MOVING THE ENVIRONMENT:MAKING DANCES FROM THE PROCESS OF LIVING MOVEMENT

Photo by: Fabrice Beauvois Ardeche, France |
Practice (2013) Solos: Daniel Lepkoff & Sakura Shimada Par ici las danse - Festival |
Led by: Daniel Lepkoff and Sakura Shimada.
This workshop presents practical tools for a way of dancing that is based on researching how our body functions, how we interact physically with the environment, and how our perceptions and imagination act through our body to expresses our understandings and desires.
The work can be applied to improvisation, performance, contact, and healing.
Jams every evening.
Concepts and technical practices include:
- The movement of attention.
- Inside simple patterns: rolling, walking, crawling, running, and jumping.
- Body waves.
- Force and architecture
- Vision.
- Space as a part of our body
- Stillness
- Beginnings and endings
Some questions about dancing
- How do we prepare for dancing?
- What is ordinary movement? How do we learn from our environment?
- How can we move our attention to create new perceptions and understandings?
- What is an image? Who creates it? Where is it? What is being an image? What is letting go of an image?
- What is dance? What is culture?
Exercises are drawn from Contact Improvisation, Anatomical Releasing Technique, Feldenkrais, explorations in Contemporary Dance, the ongoing movement research of dancers Daniel Lepkoff and Sakura Shimada, and collaboration with artists Steve Paxton, Lisa Nelson, Simone Forti, Paul Langland, Oleg Soulimenko, and others.
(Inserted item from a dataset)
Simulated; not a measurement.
{"formula": "Sr2ScNbO6", "space_group": "C2/m", "property": "Seebeck coefficient against doping and temperature", "of": {"carriers": "holes"}, "method": {"name": "Boltzmann equation at a constant relaxation time, on r²SCAN's bands with spin–orbit coupling", "program": "The DFT code and BoltzTraP2 26.3.1", "known_error": "In our only tests with gaps over 1 eV in r²SCAN, on three oxides and TiCoSb, whose gaps reach 2.2 eV, it fell short of all 14 measured coefficients, typically by a third."}, "notes": ["BoltzTraP2 interpolated the bands from 469 k-points that symmetry leaves distinct, and misses further points near the edges by about 1 meV.", "Each mass is that of one parabolic band with as many holes and the same conductivity or Seebeck coefficient.", "The values without an axis are for grains of all orientations side by side. In so low a symmetry the axes are the conductivity's principal ones, which are found anew at each doping and temperature.", "While one sign of carrier conducts, the coefficient depends on how the relaxation time changes with energy, and not on its length. The second set of values has scattering in proportion to the density of states, which in doped crystals missed measurements by more, nearly always falling short, and sometimes had the wrong sign.", "Doping only moves the Fermi level in the static crystal's bands, which is crude at 10²¹ per cm³. Phonon drag and polarons are left out, and whether the crystal can be so doped or so heated isn't calculated.", "The remaining notes are on the crystal's structure and ground state.", "In a wide-gap oxide of Ti, V, Nb, Ta, Mo or W, the gap in r²SCAN is typically 0 to 15% below the measured edge of absorption, by our tests."], "caution": "Some of these results are doubtful; see the notes after them.", "structure": {"cell": {"a": 9.852, "b": 5.699, "c": 5.731, "beta": 125.46}, "sites": [["Sr", "4i", 0.2498, 0, 0.7438], ["Sc", "2a", 0, 0, 0], ["Nb", "2d", 0, 0.5, 0.5], ["O", "4i", 0.2569, 0, 0.1907], ["O", "8j", 0.0355, 0.2555, 0.2926]], "relaxed_in": "r²SCAN", "starting_structure": "a calculated one from the Open Quantum Materials Database"}, "values": {"net_doping_per_cm3": [1e+18, 1e+19, 1e+20, 1e+21], "seebeck_coefficient_microvolt_per_K": {"300 K": [719, 521, 327, 157], "600 K": [816, 617, 420, 227], "900 K": [861, 663, 465, 269]}, "seebeck_coefficient_with_scattering_by_density_of_states_microvolt_per_K": {"300 K": [634, 436, 243, 95], "600 K": [748, 549, 353, 171], "900 K": [808, 610, 412, 221]}, "seebeck_coefficient_by_axis_microvolt_per_K": {"best conducting": {"300 K": [703, 514, 320, 150], "600 K": [804, 606, 408, 216], "900 K": [846, 648, 450, 253]}, "second": {"300 K": [712, 505, 311, 144], "600 K": [801, 603, 406, 215], "900 K": [851, 652, 454, 260]}, "third": {"300 K": [815, 617, 416, 209], "600 K": [869, 671, 472, 271], "900 K": [901, 703, 504, 305]}}, "conductivity_over_relaxation_time_1e18_per_ohm_m_s": {"300 K": [0.012, 0.12, 1.2, 11], "600 K": [0.01, 0.1, 1.0, 10], "900 K": [0.009, 0.09, 0.89, 8.7]}, "conductivity_over_relaxation_time_by_axis_1e18_per_ohm_m_s": {"best conducting": {"300 K": [0.016, 0.16, 1.6, 15], "600 K": [0.013, 0.13, 1.3, 12], "900 K": [0.011, 0.1, 1.0, 10]}, "second": {"300 K": [0.016, 0.16, 1.6, 14], "600 K": [0.012, 0.12, 1.2, 11], "900 K": [0.01, 0.1, 0.99, 9.5]}, "third": {"300 K": [0.004, 0.04, 0.42, 5.6], "600 K": [0.006, 0.061, 0.61, 6.5], "900 K": [0.0064, 0.065, 0.65, 6.6]}}, "fermi_level_below_the_valence_band_top_eV": {"300 K": [-0.15, -0.09, -0.03, 0.05], "600 K": [-0.36, -0.24, -0.12, 0.01], "900 K": [-0.6, -0.42, -0.24, -0.05]}, "conductivity_mass_in_electron_masses": {"300 K": [2.3, 2.3, 2.3, 2.5], "600 K": [2.7, 2.7, 2.7, 2.8], "900 K": [3.1, 3.1, 3.2, 3.2]}, "seebeck_mass_in_electron_masses": {"300 K": [5.8, 5.8, 5.9, 6.5], "600 K": [6.1, 6.1, 6.1, 6.1], "900 K": [5.7, 5.7, 5.7, 5.7]}, "highest_power_factor_over_relaxation_time_1e10_W_per_m_K2_s": {"300 K": 28, "600 K": 52, "900 K": 63}, "doping_at_that_power_factor_per_cm3": {"300 K": 1e+21, "600 K": 1e+21, "900 K": 1e+21}, "seebeck_coefficient_at_that_power_factor_microvolt_per_K": {"300 K": 157, "600 K": 227, "900 K": 269}, "gap_of_these_bands_eV": 3.47}, "ground_state": {"method": "r²SCAN", "program": "dft", "energy_above_hull_meV_per_atom": 0, "magnetic_order": "none"}, "notes_on_the_results": {"notes": ["The bands have a gap of 3.47 eV, against a gap of 3.48 eV without spin–orbit coupling.", "Within 0.3 eV of their top, the valence bands have maxima at the zone-boundary point k = (1, 0, 0) (one valley), at the zone-boundary point k = (0.5, 0.5, −0.5) (2 valleys, 0.04 eV lower), at a point near k = (0.06, 0, −0.18) (2 valleys, 0.16 eV lower), at a point near k = (0.33, 0, −0.11) (2 valleys, 0.17 eV lower) and further off at other points. Here k is in the reciprocal axes of the conventional cell. Valleys with a barrier of under 15 meV between them count as one.", "The highest power factor is sought among the dopings of 10¹⁷ to 10²¹ per cm³ that give the coefficient the carriers' own sign, and leave the Fermi level within 0.5 eV of the gap. At 300, 600 and 900 K it is still rising at one of those limits."]}, "run_times": {"this_property": ["r²SCAN+SOC single point with band energies, 3 runs (10 atoms, 4×4×4 k-mesh): from 17 s (bands at 88 k-points) to 36 s (bands at 287 k-points) on 16 vCPUs (AMD EPYC), summing to 70 s.", "BoltzTraP2, band interpolation and Boltzmann transport (10 atoms, 12 bands, 469 irreducible k-points): 9 s on 4 vCPUs (Intel Xeon).", "BoltzTraP2, band interpolation and search for valleys (10 atoms, 12 bands, 469 irreducible k-points): 7 s on 4 vCPUs (AMD EPYC).", "Together these used 20 vCPU-minutes."]}}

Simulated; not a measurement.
{"formula": "Fr3Am(PO4)2", "space_group": "P-3m1", "property": "magnetic ground state among collinear orders", "method": {"name": "r²SCAN", "program": "dft", "known_error": "On compounds of Ce, Yb and the actinides in our tests, it told rightly whether a magnet has a net moment or is an antiferromagnet in 29 of 41, and gave moments to 30 of 43 that have no magnetic order."}, "notes": ["The moments are spins alone, and a site's is that within a sphere whose radius is about 0.4 of its atom's shortest bond.", "The values with spin–orbit coupling rest on a further run, with no atom moved and the spins started along c. All the others leave it out.", "Nearly all the compounds of Am and Fr from which the hull is built are copies of like elements' compounds, so a missing competing phase is likelier than usual.", "A partly filled 5f shell has several states in r²SCAN, and a calculation can end in one that is up to 0.1 eV per atom above the lowest, with another gap and another ranking of the magnetic orders. In our tests against measurement, r²SCAN bound trivalent americium too weakly, by about 0.8 eV for each Am atom, and tetravalent by 0.4. So it can make americium divalent where it really isn't.", "The moments on americium are the spins alone, without the orbital moment. In trivalent americium, the usual kind, the orbital moment cancels the spin, so americium may really have no moment.", "r²SCAN puts the filled 5f levels of americium too high and the empty ones too low, so the real gap may be much wider than r²SCAN's, as it was by 1.5 to 2 eV in our tests of three dioxides.", "With spin–orbit coupling a gap in r²SCAN is usually too narrow, so it needn't be nearer the real one than the gap without.", "The nearest spins form triangles, whose three spins can't all be opposed. So a non-collinear order, which this search leaves out, may be lower."], "caution": "Some of these results are doubtful; see the notes after them.", "values": {"magnetic_order": "antiferromagnetic", "kind_of_order_is_decided_in_this_method": false, "net_moment_μB_per_formula_unit": 0.0, "site_moments_μB": {"Am": [5.46, -5.46]}, "with_spin_orbit": {"sizes_of_spin_moments_μB": {"Am": 5.27}}, "without_it_on_the_same_k_points": {"sizes_of_spin_moments_μB": {"Am": 5.46}}, "list_of_orders": [{"order": "the ground state's order (spins opposed in 2/3 of the Am–Am pairs at 5.97 Å and all at 8.66 Å)", "energy_meV_per_magnetic_atom": -0.5}, {"order": "spins opposed in 2/3 of the Am–Am pairs at 5.97 Å and none at 8.66 Å", "energy_meV_per_magnetic_atom": -0.4}, {"order": "spins opposed in none of the Am–Am pairs at 5.97 Å and all at 8.66 Å", "energy_meV_per_magnetic_atom": -0.1}, {"order": "parallel spins", "energy_meV_per_magnetic_atom": 0}]}, "structure": {"cell": {"a": 5.966, "c": 8.664}, "sites": [["Fr", "1a", 0, 0, 0], ["Fr", "2d", "1/3", "2/3", 0.2344], ["Am", "1b", 0, 0, 0.5], ["P", "2d", "1/3", "2/3", 0.708], ["O", "2d", "1/3", "2/3", 0.884], ["O", "6i", 0.1916, 0.8084, 0.6475]], "relaxed_in": "r²SCAN", "starting_structure": "a guess, made by putting other elements into another crystal's structure, with its cell estimated from like compounds, by learned potentials and a fit to DFT's volumes"}, "ground_state": {"method": "r²SCAN", "program": "dft", "energy_above_hull_meV_per_atom": 0}, "notes_on_the_results": {"notes": ["By their coarse meshes of k-points, the list's energies can be several meV off.", "The lowest orders that were compared lie within 1 meV per magnetic atom of each other, so in this method the crystal would order only below about 10 K, if at all, unless other pairs of spins couple more strongly.", "The magnetic order is undecided, since the lowest states are too close to rank with confidence. One of them has a net moment of 6.0 μB per formula unit, and the values are for another. Spins are opposed in 2/3 of the Am–Am pairs at 5.97 Å. The spins form alternating (011) layers, 4.4 Å apart.", "This is the lowest state found from four collinear starts. The list's distances and energies, per Am, are from rougher runs with fewer k-points, on the structure relaxed from parallel spins. With the full k-points, and relaxed only where that promised a gain, this state lies 0.4 meV per Am below parallel spins. Relaxing this order promised next to no gain, so its structure is the one to which the parallel start relaxed. The gap depends on the order: in r²SCAN and on the same k-points, another state, with a net moment of 6.0 μB per formula unit, has a gap that is 0.08 eV narrower.", "The ground state's band edges weren't searched for again with spin–orbit coupling, so its gap with that may be too wide."]}}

This work is the base for Daniel and Sakura's creative work and performing practice.
Short Biographies
Beginning in the early '70's Daniel Lepkoff played a central role in the development of Release Technique with John Rolland and Mary Fulkerson, and Contact Improvisation with Steve Paxton. Through workshops, collaborations, performance projects, and personal movement research, Daniel has continued to expand and deepen this functional approach to movement research. As a performer he is known for composing dances that arises from the process of living movement; as a teacher for his imagination and continual invention of original techniques, making direct contact with information and pursuing his own research and questions together with students. His work looks at movement from life, a vision of living in an ongoing spontaneous physical dialogue with the environment. His approach explores the form and composition of these interactions. He is one of the founders of Movement Research in NYC.
Sakura Shimada is from Japan, currently she lives in Vermont. In Japan, she studied Modern Dance, Ballet, Jazz, and Japanese Fusion dance. She moved to New York City in 1997 and
studied at the Martha Graham Contemporary Dance school, Dance Space Center, Movement Research and presented her own works.
She was an Artist Residency at Movement Research in 2008. She began working with Daniel Lepkoff in 2001, engaging deeply with his work, co-teaching and
traveling internationally. Her improvisation practice is strongly
focused on body information and observation of body mind connection with movement.
She is a certified teacher of DanceAbility, completing the training with Alito Alessi in Bogota in 2012.
In 2013 she began The Feldenkrais teacher training in NYC.